:: TEXT BLOCK ::
Implementing Aggregates
Let's implement aggregates in our SQLite connector.
Like we've done before, we won't implement aggregates in their full generality, and instead we're going to implement two
types of aggregates, called star_count
and column_count
. Other aggregates like SUM
and MAX
that you know from
Postgres will come under the umbrella of custom aggregate functions, and we'll cover those separately in another
tutorial.
Let's start by adding the aggregates
capability to our capabilities response:
return {
version: "0.1.2",
capabilities: {
query: { aggregates: {} },
mutation: {},
relationships: {},
},
};
Aggregate queries are indicated by the presence of the aggregates
field in the query request body. Just like the
fields
property that we handled previously, each aggregate is named with a key, and has a type
, in this case
star_count
. So we're going to handle aggregates very similarly to fields, by building up a SQL target list from these
aggregates.
The NDC spec says that each aggregate should act over the same set of rows that we consider when returning rows
. That
is, we should apply any predicates, sorting, pagination, and so on, and then apply the aggregate functions over the
resulting set of rows.
So assuming we have a function called fetch_aggregates
which builds the SQL in this way, we can fill in the
aggregates
in the response:
const aggregates = request.query.aggregates && (await fetch_aggregates(state, request));
Now let's start to fill in a fetch_aggregates
function.
We'll actually copy/paste the fetch_rows
function and create a new function for handling aggregates. It'd be possible
to extract that commonality into a shared function, but arguably not worth it, since so much is already extracted out
into small helper functions anyway.
async function fetch_aggregates(
state: State,
request: QueryRequest,
): Promise<{
[k: string]: unknown;
}> {}
The first difference is the return type. Instead of RowFieldValue
, we're going to return a value directly from the
database, so let's change that to unknown
.
Next, we want to generate the target list using the requested aggregates, so let's change that.
const target_list = [];
for (const aggregateName in request.query.aggregates) {
if (Object.prototype.hasOwnProperty.call(request.query.aggregates, aggregateName)) {
const aggregate = request.query.aggregates[aggregateName];
switch (aggregate.type) {
case "star_count":
// TODO
case "column_count":
// TODO
case "single_column":
// TODO
}
}
}
For now, we'll handle the first two cases here, and save the last for when we talk about custom aggregates.
In the first case, we want to generate a target list element which uses the COUNT
SQL aggregate function.

:: PROBLEMS TO WORK ON ::
[1] Answer the following from the aggregates tutorial.
(a) Which version string appears in the capabilities response?
(b) To what is RowFieldValue changed in the return type of the new function?
(c) Which SQL aggregate function is the target list element to use in the first case?
[2] List every aggregate type that has its own case in the switch statement of the aggregates tutorial.

:: ENTRIES SUPPLIED ::
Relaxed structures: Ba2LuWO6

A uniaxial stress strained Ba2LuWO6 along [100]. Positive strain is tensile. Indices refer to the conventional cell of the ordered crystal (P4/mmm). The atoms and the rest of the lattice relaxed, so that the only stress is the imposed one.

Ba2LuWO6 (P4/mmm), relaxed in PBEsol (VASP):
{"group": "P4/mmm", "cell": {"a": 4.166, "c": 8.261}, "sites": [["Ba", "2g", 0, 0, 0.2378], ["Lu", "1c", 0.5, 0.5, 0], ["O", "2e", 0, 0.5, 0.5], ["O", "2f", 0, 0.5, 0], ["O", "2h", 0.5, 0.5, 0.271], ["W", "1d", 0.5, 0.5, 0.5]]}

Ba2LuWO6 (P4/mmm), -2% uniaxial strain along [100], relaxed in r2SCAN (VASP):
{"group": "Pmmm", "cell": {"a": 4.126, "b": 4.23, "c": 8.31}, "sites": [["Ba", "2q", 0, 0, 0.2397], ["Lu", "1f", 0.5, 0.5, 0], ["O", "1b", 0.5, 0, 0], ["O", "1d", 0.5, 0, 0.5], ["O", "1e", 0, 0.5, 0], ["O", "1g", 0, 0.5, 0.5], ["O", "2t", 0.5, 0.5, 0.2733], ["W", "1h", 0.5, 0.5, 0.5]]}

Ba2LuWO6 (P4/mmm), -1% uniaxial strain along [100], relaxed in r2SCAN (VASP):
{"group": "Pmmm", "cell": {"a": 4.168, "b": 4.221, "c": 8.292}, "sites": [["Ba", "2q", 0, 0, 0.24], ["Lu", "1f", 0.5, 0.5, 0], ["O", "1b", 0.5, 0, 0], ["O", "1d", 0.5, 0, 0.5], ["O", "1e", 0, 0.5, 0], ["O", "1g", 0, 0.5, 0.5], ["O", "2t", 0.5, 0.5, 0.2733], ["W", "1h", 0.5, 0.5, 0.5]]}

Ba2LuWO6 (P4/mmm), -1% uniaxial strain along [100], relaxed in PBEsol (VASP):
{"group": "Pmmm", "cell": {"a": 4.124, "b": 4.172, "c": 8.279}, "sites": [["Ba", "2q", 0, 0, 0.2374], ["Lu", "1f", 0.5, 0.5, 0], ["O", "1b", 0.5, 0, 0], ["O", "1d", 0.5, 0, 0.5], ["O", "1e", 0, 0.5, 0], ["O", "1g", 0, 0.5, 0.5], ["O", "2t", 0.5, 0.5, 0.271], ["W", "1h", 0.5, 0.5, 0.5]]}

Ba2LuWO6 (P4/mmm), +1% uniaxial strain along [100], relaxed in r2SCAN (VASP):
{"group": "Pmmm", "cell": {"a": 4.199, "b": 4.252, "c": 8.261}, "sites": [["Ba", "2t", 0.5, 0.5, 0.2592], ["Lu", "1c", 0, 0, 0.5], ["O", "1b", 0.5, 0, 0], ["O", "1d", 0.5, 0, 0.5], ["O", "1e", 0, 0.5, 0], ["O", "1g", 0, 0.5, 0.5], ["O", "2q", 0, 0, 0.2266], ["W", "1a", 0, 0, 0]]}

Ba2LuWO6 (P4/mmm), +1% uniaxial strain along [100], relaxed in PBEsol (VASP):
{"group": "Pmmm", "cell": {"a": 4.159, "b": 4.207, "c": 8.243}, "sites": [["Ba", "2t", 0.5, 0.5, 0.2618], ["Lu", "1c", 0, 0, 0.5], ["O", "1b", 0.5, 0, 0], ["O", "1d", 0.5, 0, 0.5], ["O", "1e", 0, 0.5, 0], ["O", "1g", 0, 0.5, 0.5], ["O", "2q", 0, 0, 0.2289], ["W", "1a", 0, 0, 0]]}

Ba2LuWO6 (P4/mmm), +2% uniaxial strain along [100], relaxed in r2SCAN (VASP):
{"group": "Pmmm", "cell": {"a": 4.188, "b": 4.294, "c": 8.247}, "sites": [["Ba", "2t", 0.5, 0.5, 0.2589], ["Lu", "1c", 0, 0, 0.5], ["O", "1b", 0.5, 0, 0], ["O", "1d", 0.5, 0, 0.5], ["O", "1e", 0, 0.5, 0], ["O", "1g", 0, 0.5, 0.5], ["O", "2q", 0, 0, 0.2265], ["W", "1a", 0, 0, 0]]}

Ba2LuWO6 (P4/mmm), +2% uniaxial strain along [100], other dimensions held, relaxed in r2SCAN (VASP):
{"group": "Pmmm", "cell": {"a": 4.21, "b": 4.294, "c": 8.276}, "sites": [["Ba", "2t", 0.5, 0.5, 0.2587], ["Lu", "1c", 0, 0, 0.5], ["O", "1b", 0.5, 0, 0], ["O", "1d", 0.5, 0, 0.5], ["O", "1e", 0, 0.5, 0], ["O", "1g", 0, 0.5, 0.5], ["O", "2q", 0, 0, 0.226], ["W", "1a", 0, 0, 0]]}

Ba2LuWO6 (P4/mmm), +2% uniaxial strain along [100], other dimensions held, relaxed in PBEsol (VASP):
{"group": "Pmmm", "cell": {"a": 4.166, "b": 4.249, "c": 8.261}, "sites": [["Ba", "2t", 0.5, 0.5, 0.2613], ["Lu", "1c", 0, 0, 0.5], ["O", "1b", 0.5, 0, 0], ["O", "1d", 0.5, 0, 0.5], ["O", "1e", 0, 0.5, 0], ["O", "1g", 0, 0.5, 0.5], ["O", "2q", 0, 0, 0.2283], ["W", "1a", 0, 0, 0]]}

:: ANSWERS FOR THE EXERCISE ::
[1]
(a) "0.1.2"
(b) unknown
(c) COUNT

[2]
star_count
column_count
single_column